Description
This warning is caused by A attempting to send a unicast message to B, but the physical (IP) address of B is not in the cache (TP.logical_addr_cache).
The logical_addr_cache is populated at startup, during the discovery phase. However, when we have 20 members and (PING.)num_initial_members is 3, we'll return after 3 responses.
If we for example have
with A being the coordinator, a new joiner X returns after reception of (say) discovery responses of F, B and G. If X next tries to send a JOIN request to A, it will fail and drop the (unicast) request as the IP address for A is not yet present.
Event worse: if X attempts to invoke a unicast RPC to any member P for which it doesn't have the IP address, and does not send any more messages (e.g. in a separate thread to P), then the RPC will timeout, unless we use UNICAST, which - using a positive ack scheme - keeps retransmitting the request until P sends an ack.
The problem is that - when we don't have an IP address for P - we send a discovery request to fetch the IP address, but drop the current request.
There are 2 levels at which we can fix this problem:
#1 Make sure we receive at least the IP address of the coordinator at startup
This is done by making sure (in the above example) that A's IP address is part of the response set before we return from the discovery phase.

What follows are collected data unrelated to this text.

Calculated properties

formula, system, functional, remark, result
decomposition of adsorbed Zn(C₂H₅)(hfac) to adsorbed Zn(C₂H₅) and adsorbed hfac on Rh(111), hfac: hexafluoroacetylacetonate, rev-vdW-DF2, this method missed its lab check, "ETS − EIS, with the adsorbed reactant as initial state 0.18 eV; transition-state level on the energy profile, with the gas-phase reactant as zero -2.39 eV"
the reaction CH3CH(CH3)NC(CH3)N* → CH3CH(CH3)NCCH3* + N* on Al-terminated θ-CuAl2(001), -, optB88-vdW//rev-vdW-DF2, the same calculation in rev-vdW-DF2 missed its lab check, "ETS − EIS, with the adsorbed reactant as initial state 0.84 eV"
reaction Ta(N(CH3)2)2(NH2)* → Ta(N(CH3)2)(NH2)* + N(CH3)2* on N-terminated ε-TaN(10-11), -, optB88-vdW//rev-vdW-DF2, the same calculation in rev-vdW-DF2 missed its lab check, "ETS − EIS, with the adsorbed reactant as initial state 0.67 eV"
reaction Al(N(CH3)3)* → Al* + N(CH3)3* on Al-terminated γ-TiAl(110), -, rev-vdW-DF2, this method missed its lab check, "ETS − EIS, with the adsorbed reactant as initial state 0.86 eV"
dissociation of adsorbed WBr₅ into adsorbed WBr₄ and Br on W(110), -, optB88-vdW//rev-vdW-DF2, the same calculation in rev-vdW-DF2 missed its lab check; it probably has a faster way to split; further bonds break past the saddle, "ETS − EIS, with the adsorbed reactant as initial state 0.03 eV; transition-state level on the energy profile, with the gas-phase reactant as zero -5.90 eV"
CHC(CH)OH* fragmentation step giving CHCOH* + CH* on an Ni(111) slab, -, rev-vdW-DF2, "this method missed its lab check; the barrier may be too low, as DFT didn't follow the whole path", "ETS − EIS, with the adsorbed reactant as initial state 0.75 eV"
SiIOCH₃(ads) → CH₃O(ads) + SiI(ads) on TaSi₂(101̄2) with Si termination, -, optB88-vdW//rev-vdW-DF2, the same calculation in rev-vdW-DF2 missed its lab check; a pose with a barely broken bond is lower, "ETS − EIS, with the adsorbed reactant as initial state 0.02 eV"
dissociation of adsorbed CH₃C(O)CC(CH)O into adsorbed CH₂C(O)CC(CH)O and H on Mo(110), -, optB88-vdW//rev-vdW-DF2, the same calculation in rev-vdW-DF2 missed its lab check, "ETS − EIS, with the adsorbed reactant as initial state 0.96 eV"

Note that when we send a discovery request, everybody will reply, but if we return after reception of the replies from B, F and G, we won't have the coordinator's address to send a JOIN request to. So #1 makes sure that we only return after having the coordinator's IP address.
Note that this can still lead to problems when trying to send a unicast message to a different member, whose IP address we don't yet have ! This is solved in #2 below.
#2 When asking for the IP address of P, don't drop the current message to P, but loop for a short time until the address has been fetched
We don't block here, but simply loop for a limited time, in order to wait for the IP address. In most cases, this is not even necessary because #1 reduces the chances of an IP address not being available, but if it is, usually fetching an IP address takes a few millisconds.
Looping just reduces the chances that we have to run into a timeout with a blocking unicast RPC, or wait until stability flushes the pending unicast, causing it to be retransmitted.
Note that we increase the wait time on every loop iteration, to prevent discovery storms. Plus, we also stagger the discovery request: if 2 threads T1 and T2 trigger a discovery at time 30 and 120 respectively, then T2 will not send a discovery request, as it also has the IP address by means of the discovery request triggered by T1.